Your assignment: Your job is to set down the stretch of entries that opens with the line containing "0.711 states/eV per atom |" and closes with the line containing "3.159 10⁵ m/s |". Keep both end lines, copy each exactly, and add nothing.

Data in this exercise:
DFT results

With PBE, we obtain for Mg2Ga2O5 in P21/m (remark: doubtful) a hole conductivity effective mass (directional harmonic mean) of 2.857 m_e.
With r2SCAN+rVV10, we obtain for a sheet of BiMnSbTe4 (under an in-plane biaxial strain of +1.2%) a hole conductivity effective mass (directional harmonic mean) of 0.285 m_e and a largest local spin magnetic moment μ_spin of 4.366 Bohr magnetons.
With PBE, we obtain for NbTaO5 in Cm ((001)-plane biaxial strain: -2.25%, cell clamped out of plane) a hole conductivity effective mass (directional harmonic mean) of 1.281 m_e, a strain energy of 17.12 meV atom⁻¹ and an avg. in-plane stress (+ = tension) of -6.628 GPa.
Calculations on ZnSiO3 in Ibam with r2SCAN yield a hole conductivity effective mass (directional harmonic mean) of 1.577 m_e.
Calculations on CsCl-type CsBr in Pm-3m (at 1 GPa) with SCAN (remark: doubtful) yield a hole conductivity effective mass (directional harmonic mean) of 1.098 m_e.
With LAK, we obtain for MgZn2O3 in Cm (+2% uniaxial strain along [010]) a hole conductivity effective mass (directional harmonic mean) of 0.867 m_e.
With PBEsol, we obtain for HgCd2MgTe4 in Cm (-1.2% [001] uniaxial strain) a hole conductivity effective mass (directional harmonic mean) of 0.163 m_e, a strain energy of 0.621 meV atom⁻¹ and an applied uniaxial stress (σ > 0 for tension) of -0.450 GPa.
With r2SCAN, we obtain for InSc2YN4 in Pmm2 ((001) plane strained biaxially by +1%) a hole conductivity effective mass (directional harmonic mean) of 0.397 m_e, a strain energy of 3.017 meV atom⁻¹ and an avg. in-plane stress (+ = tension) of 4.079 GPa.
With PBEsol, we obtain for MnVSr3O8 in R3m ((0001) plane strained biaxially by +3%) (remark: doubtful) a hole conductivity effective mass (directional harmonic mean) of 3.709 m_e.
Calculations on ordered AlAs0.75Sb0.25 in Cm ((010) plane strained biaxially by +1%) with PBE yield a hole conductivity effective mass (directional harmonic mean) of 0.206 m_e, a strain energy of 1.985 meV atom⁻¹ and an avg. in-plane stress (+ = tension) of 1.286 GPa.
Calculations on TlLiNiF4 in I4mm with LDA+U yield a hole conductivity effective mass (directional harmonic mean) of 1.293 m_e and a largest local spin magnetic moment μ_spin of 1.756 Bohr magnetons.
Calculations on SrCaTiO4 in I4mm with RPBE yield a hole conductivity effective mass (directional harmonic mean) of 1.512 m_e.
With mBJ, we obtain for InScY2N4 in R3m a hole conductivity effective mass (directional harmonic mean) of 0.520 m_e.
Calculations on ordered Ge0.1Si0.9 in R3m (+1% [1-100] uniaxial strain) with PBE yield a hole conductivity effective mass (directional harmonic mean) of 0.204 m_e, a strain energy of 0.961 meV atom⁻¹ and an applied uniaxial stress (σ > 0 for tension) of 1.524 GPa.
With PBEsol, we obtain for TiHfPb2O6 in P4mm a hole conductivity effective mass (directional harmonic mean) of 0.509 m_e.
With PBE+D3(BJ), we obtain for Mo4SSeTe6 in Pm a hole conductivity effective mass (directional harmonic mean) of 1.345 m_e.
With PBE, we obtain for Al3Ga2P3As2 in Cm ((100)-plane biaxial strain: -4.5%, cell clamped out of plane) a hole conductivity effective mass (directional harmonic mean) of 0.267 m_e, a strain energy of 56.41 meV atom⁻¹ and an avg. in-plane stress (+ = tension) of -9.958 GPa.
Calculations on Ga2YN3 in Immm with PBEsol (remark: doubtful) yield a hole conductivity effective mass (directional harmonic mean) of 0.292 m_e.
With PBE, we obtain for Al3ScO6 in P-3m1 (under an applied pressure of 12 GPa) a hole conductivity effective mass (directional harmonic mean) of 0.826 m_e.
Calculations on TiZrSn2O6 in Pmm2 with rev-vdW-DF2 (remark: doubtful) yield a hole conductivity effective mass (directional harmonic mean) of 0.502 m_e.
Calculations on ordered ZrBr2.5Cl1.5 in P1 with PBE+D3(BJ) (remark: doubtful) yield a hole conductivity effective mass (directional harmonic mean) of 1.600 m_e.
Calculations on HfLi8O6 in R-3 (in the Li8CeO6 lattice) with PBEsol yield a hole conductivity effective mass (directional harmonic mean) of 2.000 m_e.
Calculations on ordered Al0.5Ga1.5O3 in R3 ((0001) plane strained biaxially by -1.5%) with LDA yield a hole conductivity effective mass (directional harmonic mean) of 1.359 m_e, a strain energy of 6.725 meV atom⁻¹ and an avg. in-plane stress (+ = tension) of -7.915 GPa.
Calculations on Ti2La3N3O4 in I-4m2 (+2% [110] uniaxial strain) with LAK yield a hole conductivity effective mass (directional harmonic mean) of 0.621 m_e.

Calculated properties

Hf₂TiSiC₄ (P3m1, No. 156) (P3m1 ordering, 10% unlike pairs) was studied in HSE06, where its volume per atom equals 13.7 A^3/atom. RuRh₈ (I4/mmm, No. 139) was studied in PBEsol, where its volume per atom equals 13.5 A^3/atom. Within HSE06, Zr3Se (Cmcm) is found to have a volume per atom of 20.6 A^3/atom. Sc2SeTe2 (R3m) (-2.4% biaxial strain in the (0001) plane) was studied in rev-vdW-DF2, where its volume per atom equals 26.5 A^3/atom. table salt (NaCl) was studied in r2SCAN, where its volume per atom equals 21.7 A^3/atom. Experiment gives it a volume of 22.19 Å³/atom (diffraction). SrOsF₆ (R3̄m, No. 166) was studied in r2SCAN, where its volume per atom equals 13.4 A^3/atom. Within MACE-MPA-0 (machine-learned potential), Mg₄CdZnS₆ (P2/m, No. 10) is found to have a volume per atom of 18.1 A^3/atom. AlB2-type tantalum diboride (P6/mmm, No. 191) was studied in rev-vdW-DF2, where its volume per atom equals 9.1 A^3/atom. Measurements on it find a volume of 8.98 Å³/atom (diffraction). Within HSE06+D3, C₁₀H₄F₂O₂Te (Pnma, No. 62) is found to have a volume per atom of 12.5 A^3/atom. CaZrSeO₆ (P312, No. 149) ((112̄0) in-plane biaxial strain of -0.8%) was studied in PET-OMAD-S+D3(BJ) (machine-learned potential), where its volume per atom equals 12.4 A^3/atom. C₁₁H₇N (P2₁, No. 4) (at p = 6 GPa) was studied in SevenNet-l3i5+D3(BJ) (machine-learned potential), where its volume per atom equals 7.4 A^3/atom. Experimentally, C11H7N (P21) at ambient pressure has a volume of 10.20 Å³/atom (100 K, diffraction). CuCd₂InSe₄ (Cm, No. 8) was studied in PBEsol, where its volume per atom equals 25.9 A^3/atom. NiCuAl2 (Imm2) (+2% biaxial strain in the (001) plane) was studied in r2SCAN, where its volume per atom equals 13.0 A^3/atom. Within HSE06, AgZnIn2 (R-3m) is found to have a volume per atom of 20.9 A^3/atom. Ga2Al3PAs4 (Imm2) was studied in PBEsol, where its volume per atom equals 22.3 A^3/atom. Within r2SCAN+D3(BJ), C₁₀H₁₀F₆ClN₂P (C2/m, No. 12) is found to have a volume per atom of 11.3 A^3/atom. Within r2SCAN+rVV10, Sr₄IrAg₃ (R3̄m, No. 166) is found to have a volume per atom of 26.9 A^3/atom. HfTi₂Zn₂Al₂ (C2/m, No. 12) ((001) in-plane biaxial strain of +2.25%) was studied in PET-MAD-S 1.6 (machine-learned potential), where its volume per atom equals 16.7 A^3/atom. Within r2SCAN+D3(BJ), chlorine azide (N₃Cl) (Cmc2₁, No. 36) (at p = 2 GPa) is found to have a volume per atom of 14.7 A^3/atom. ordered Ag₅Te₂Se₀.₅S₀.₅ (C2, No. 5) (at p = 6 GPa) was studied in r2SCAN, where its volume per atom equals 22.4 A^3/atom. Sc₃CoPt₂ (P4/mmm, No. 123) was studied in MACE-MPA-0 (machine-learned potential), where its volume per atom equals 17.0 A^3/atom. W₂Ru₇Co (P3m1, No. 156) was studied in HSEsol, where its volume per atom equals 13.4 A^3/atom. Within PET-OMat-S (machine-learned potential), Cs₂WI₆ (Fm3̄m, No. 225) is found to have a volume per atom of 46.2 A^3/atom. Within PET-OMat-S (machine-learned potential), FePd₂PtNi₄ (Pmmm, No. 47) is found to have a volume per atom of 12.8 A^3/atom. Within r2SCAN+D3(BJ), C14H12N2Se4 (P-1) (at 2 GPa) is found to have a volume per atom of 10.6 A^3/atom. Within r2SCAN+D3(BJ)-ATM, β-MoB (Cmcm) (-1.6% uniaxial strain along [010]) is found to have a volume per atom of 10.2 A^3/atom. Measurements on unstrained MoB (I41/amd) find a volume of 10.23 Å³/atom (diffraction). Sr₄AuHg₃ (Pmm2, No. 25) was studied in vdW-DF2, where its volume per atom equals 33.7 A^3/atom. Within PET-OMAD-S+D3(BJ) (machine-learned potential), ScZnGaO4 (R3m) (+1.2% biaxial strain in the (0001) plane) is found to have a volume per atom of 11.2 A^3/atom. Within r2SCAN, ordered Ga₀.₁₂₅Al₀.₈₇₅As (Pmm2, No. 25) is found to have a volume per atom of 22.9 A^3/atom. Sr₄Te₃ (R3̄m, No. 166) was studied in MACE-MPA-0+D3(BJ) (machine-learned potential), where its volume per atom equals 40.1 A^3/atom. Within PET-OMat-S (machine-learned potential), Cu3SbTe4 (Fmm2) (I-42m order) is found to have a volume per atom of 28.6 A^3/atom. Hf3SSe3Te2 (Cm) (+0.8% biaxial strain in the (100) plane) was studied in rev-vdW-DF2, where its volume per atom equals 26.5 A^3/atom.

--

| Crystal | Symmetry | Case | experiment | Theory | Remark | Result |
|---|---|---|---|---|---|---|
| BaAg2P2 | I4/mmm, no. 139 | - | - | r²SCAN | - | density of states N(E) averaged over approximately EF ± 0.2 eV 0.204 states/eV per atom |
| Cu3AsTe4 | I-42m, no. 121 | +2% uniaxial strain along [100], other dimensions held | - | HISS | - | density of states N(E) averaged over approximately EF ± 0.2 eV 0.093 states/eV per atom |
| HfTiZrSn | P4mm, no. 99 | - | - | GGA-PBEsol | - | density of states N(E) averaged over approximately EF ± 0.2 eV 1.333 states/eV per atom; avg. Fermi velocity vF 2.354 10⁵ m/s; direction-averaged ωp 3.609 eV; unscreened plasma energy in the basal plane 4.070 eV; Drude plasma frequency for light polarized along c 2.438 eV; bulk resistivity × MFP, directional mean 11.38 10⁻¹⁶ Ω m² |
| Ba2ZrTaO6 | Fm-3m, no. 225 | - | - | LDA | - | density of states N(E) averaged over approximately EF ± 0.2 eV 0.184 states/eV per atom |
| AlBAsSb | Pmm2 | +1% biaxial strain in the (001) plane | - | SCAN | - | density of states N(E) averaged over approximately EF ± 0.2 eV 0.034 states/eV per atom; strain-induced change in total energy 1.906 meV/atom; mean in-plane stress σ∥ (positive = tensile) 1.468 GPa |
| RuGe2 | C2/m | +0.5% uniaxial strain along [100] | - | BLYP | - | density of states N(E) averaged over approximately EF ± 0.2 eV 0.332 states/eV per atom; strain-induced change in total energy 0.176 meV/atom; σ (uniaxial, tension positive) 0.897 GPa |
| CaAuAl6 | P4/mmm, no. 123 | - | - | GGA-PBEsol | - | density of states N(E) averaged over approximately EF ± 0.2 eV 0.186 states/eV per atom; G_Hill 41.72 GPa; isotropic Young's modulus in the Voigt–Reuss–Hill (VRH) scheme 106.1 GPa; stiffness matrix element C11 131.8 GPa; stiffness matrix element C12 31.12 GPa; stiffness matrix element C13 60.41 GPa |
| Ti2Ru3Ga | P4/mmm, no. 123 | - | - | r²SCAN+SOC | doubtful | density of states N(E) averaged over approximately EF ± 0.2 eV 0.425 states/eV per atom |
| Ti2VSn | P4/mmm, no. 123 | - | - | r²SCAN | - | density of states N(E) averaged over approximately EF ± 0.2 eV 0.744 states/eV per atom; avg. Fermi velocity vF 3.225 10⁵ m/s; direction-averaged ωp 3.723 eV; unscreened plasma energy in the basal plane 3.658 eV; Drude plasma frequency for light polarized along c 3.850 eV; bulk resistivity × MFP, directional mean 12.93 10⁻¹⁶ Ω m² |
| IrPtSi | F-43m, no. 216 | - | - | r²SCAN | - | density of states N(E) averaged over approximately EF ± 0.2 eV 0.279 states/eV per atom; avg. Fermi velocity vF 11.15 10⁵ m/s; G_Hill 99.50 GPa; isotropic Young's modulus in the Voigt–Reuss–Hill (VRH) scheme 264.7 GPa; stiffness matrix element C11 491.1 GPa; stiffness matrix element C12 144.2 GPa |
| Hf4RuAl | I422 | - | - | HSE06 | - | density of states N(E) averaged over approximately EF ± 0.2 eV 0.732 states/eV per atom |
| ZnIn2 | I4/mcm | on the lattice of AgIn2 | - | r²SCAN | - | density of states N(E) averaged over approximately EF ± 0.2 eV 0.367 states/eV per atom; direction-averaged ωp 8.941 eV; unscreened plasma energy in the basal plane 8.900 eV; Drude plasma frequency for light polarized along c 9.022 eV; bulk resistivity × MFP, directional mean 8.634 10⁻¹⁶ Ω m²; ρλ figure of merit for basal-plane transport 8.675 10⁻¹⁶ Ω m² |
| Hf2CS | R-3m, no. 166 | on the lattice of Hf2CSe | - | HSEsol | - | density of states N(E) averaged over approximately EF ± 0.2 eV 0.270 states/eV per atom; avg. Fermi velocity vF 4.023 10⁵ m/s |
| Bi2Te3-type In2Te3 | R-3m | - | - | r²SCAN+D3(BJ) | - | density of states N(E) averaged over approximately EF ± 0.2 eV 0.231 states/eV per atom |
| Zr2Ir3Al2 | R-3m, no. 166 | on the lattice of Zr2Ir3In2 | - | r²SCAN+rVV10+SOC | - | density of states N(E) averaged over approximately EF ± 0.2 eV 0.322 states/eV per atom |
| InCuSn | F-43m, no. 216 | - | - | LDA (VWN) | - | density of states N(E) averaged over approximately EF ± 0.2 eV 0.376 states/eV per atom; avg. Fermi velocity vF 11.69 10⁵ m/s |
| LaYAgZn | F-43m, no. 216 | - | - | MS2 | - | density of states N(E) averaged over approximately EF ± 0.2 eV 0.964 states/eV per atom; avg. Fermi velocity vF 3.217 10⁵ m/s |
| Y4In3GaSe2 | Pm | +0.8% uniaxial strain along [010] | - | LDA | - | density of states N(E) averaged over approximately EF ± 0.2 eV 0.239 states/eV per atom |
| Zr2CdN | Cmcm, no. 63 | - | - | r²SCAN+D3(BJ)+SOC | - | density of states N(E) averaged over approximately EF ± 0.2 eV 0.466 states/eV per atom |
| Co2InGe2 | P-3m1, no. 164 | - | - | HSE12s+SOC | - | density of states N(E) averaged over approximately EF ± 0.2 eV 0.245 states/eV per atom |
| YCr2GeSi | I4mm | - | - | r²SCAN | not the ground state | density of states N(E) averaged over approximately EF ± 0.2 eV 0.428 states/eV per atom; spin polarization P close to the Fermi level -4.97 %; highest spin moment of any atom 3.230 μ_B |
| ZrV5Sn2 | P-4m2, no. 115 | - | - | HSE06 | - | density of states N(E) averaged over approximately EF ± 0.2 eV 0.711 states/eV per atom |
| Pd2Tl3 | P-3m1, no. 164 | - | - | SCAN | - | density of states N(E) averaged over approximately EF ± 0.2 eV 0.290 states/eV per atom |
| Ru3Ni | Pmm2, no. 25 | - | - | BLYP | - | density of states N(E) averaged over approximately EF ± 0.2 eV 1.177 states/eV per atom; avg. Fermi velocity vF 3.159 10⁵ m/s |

Task response:
| ZrV5Sn2 | P-4m2, no. 115 | - | - | HSE06 | - | density of states N(E) averaged over approximately EF ± 0.2 eV 0.711 states/eV per atom |
| Pd2Tl3 | P-3m1, no. 164 | - | - | SCAN | - | density of states N(E) averaged over approximately EF ± 0.2 eV 0.290 states/eV per atom |
| Ru3Ni | Pmm2, no. 25 | - | - | BLYP | - | density of states N(E) averaged over approximately EF ± 0.2 eV 1.177 states/eV per atom; avg. Fermi velocity vF 3.159 10⁵ m/s |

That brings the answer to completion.